What’s your favorite way to learn?

My learning experiences have to be meaningful, memorable, and somewhat personalized, while helping me become better for kids. At conferences and unconferences alike, I look for ways to become better in addressing the Whole Child at 30,000 feet, before landing on one specific path at a time.

Being leaner-driven and data-informed, I’ve been wondering a lot about how educators can better integrate the Whole Child to personalize learning. How can we craft curriculum-specific learning experiences around students and their interests? More importantly–How can we do this efficiently and realistically over a sustained period of time?

My favorite professional learning experiences are the ones in which I get to DO something.

In a post-ASCD #Empower18 Conference conversation about presentation skills led by #IgniteYourSHINE’s very own LaVonna Roth, I commented on what matters to me. I’m very passionate about this:

“Give audience the Why and some thing(s) to do that are relevant to them during the presentation. Learning thru doing can create memories, especially when an engaging, personal experience is attached to a message or theme. Most audience members won’t remember sit-and-get points a year, month, or week later, or even by the end of the day.”

I just had another awesome professional learning experience co-presenting with seven-time author and sixth grade science teacher, Bill Ferriter. This time, we co-facilitated “Hashtag Your Curriculum” at the 2018 North Carolina Technology in Education Society Conference. Even as I compose this reflection one month later, I’m still smiling–for so many reasons:

1–Learning By Doing

Hashtag Your Curriculum session attendees transformed into active learners by doing. After a very brief introduction in which we established our Why and How, educators then created content-specific videos asking Bill Ferriter‘s sixth grade students I Wonder...” questions about sound. And they did this DURING our session. This was especially relevant, because Bill’s sixth graders were researching sound at that time.

2–Archiving Thru Hashtags

All session learners posted with the same hashtag #sci6P13, citing the North Carolina Science Essential Standard and Objective 6L13 that reads:

“Explain the relationship among the rate of vibration, the medium through which vibrations travel, sound and hearing.”

By using the same hashtag, they contributed directly to that specific topic of learning. They helped archive a library of learning and teaching resources.

3–Sharing Thru Hashtags

If one sixth grade science teacher in every county in North Carolina tweeted one resource to #sci6P13, there would be 100 MORE resources from which we could learn and grow together.

Think about that for a minute….

THAT. Is. Powerful! 

WE are each other’s best resources–Not the powers the be, not third-party publishers designing semi-curricula-related kits and books several states away. We can help each other archive and share educational resources. What are we waiting for?

4–Telling Your Story

Hashtagging Your Curriculum also communicates your school’s learning journey to your community. It seems like the general public has very little understanding of exactly what’s being learned and taught in our schools today, especially because what’s being learned AND how it’s being taught is very different than even a few years ago.

....

■ **INSTRUCTIONS FOR THE TASK**:
According to the blog post about professional learning and hashtags, what subject were Bill Ferriter's sixth graders researching at the time of the session?

■ **SOURCE MATERIAL**:
....

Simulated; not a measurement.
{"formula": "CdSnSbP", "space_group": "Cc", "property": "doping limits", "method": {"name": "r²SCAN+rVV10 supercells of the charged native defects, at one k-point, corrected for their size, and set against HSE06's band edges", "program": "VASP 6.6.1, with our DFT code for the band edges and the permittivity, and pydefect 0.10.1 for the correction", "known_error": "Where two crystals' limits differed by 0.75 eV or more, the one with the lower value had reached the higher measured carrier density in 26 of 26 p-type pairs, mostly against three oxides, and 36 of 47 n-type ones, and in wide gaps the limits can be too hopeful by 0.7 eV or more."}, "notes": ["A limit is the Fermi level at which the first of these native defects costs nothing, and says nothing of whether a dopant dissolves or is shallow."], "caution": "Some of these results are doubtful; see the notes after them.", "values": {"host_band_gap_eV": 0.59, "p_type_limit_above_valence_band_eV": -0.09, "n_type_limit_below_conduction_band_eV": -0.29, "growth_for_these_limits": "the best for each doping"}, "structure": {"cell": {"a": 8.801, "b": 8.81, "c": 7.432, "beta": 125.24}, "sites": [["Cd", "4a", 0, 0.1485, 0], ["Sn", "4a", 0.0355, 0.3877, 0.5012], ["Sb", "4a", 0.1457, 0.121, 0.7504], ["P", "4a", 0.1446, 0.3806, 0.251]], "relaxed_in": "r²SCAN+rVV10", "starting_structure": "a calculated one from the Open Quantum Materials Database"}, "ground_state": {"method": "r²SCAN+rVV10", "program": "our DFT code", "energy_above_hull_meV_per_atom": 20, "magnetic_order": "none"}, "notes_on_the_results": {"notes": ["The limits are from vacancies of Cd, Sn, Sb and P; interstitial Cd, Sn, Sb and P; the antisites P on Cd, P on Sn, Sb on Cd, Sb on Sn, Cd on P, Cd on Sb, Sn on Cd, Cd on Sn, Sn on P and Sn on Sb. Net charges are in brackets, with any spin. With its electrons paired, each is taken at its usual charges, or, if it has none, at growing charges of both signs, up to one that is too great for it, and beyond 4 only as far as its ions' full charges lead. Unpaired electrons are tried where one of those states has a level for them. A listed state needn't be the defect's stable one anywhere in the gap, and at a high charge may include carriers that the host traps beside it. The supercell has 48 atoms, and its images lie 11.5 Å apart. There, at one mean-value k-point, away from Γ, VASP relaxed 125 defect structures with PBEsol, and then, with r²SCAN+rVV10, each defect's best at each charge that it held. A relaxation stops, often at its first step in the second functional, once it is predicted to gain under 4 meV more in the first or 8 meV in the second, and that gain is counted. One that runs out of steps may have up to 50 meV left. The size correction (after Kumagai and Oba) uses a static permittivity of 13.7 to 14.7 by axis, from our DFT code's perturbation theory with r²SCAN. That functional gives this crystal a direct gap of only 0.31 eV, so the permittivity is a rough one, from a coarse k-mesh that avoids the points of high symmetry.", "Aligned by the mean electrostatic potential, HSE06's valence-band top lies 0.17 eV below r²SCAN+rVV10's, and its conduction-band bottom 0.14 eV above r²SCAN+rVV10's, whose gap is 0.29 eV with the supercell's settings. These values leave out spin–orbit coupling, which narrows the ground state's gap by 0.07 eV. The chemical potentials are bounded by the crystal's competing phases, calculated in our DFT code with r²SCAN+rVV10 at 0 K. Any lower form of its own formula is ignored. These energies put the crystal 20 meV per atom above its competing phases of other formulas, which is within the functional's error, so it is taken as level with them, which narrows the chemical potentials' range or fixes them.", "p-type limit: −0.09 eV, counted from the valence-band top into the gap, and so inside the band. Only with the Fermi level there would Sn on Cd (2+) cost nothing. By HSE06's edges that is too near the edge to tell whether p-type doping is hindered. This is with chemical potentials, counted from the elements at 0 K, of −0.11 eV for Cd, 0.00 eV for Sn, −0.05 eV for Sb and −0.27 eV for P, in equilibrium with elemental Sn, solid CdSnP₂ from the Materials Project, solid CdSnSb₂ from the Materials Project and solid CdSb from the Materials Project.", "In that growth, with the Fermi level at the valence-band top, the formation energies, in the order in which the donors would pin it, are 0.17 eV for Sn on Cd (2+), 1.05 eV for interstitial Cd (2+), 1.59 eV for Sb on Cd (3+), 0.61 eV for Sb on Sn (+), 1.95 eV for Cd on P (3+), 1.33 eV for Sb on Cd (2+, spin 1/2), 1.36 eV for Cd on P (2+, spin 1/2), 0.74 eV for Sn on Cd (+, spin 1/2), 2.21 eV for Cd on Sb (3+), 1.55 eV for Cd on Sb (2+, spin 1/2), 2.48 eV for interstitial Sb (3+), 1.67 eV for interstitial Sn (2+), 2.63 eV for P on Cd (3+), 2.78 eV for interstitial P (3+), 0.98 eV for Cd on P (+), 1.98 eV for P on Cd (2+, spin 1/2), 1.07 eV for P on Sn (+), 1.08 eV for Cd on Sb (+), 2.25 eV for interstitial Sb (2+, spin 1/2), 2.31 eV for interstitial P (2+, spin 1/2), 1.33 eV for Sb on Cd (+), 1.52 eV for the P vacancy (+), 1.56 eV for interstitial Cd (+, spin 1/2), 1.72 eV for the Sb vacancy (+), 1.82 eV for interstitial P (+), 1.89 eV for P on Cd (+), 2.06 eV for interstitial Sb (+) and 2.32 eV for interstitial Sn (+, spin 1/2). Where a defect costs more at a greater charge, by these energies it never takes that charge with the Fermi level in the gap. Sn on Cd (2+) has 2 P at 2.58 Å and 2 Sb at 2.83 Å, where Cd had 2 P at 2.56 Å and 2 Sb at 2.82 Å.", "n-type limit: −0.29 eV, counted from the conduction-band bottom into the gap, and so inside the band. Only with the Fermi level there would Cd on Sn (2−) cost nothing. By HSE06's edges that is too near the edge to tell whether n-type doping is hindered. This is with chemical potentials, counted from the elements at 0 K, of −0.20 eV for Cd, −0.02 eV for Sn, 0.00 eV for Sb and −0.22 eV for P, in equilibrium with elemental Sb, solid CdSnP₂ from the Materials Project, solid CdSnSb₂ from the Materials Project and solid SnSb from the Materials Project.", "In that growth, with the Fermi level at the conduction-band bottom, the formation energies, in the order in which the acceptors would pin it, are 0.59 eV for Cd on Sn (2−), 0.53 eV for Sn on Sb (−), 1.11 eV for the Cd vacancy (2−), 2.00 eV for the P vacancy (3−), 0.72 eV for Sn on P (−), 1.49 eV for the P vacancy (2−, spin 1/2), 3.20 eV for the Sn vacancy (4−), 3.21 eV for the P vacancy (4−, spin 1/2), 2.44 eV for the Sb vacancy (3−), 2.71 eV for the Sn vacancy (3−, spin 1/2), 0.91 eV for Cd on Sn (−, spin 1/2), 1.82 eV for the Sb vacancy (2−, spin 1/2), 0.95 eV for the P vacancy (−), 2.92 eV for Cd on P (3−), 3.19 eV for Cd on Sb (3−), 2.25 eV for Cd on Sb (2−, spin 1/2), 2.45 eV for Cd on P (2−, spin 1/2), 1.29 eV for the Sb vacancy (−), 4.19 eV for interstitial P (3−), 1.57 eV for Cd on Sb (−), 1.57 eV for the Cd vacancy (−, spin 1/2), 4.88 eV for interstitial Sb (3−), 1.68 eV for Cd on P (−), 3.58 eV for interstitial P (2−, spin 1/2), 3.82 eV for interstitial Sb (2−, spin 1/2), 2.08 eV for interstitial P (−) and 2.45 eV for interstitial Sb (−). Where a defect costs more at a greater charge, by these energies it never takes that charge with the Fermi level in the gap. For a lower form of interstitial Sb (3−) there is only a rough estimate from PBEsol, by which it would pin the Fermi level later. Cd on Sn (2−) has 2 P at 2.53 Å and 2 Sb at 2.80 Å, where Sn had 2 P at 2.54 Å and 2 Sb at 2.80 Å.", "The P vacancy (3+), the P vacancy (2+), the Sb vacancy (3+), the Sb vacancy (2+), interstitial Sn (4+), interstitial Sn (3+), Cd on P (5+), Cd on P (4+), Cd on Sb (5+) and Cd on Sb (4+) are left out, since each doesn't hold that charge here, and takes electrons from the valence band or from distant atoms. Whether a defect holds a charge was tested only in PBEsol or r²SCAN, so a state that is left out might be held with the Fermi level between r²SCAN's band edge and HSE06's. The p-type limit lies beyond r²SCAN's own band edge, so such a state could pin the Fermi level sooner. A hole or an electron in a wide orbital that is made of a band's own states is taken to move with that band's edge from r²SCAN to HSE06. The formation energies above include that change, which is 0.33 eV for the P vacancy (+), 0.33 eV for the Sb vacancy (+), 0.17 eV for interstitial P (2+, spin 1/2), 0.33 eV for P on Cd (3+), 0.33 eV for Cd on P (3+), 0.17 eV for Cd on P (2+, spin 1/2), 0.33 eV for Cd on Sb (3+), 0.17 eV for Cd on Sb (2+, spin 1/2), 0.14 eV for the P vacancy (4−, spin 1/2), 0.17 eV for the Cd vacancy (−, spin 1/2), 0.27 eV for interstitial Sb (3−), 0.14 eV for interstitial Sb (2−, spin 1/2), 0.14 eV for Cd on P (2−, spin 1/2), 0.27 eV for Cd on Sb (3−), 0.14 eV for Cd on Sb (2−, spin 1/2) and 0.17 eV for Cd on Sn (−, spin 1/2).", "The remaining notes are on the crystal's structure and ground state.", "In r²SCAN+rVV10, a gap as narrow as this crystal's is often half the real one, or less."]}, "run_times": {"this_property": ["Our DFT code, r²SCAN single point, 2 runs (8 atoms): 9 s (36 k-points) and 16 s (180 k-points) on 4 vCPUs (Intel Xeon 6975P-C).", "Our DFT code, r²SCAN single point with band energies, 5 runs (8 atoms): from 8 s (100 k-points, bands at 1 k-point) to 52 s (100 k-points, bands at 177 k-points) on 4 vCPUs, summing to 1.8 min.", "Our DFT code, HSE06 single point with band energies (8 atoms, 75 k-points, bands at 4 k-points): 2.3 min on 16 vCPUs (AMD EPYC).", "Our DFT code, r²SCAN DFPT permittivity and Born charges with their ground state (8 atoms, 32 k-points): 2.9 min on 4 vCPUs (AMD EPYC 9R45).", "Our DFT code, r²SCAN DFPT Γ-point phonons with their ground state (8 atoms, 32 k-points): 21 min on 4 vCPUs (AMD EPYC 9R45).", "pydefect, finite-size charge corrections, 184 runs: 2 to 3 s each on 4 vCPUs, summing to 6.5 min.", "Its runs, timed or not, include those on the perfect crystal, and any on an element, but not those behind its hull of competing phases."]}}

....

■ **SOLUTION TO THIS PROBLEM**:
Sound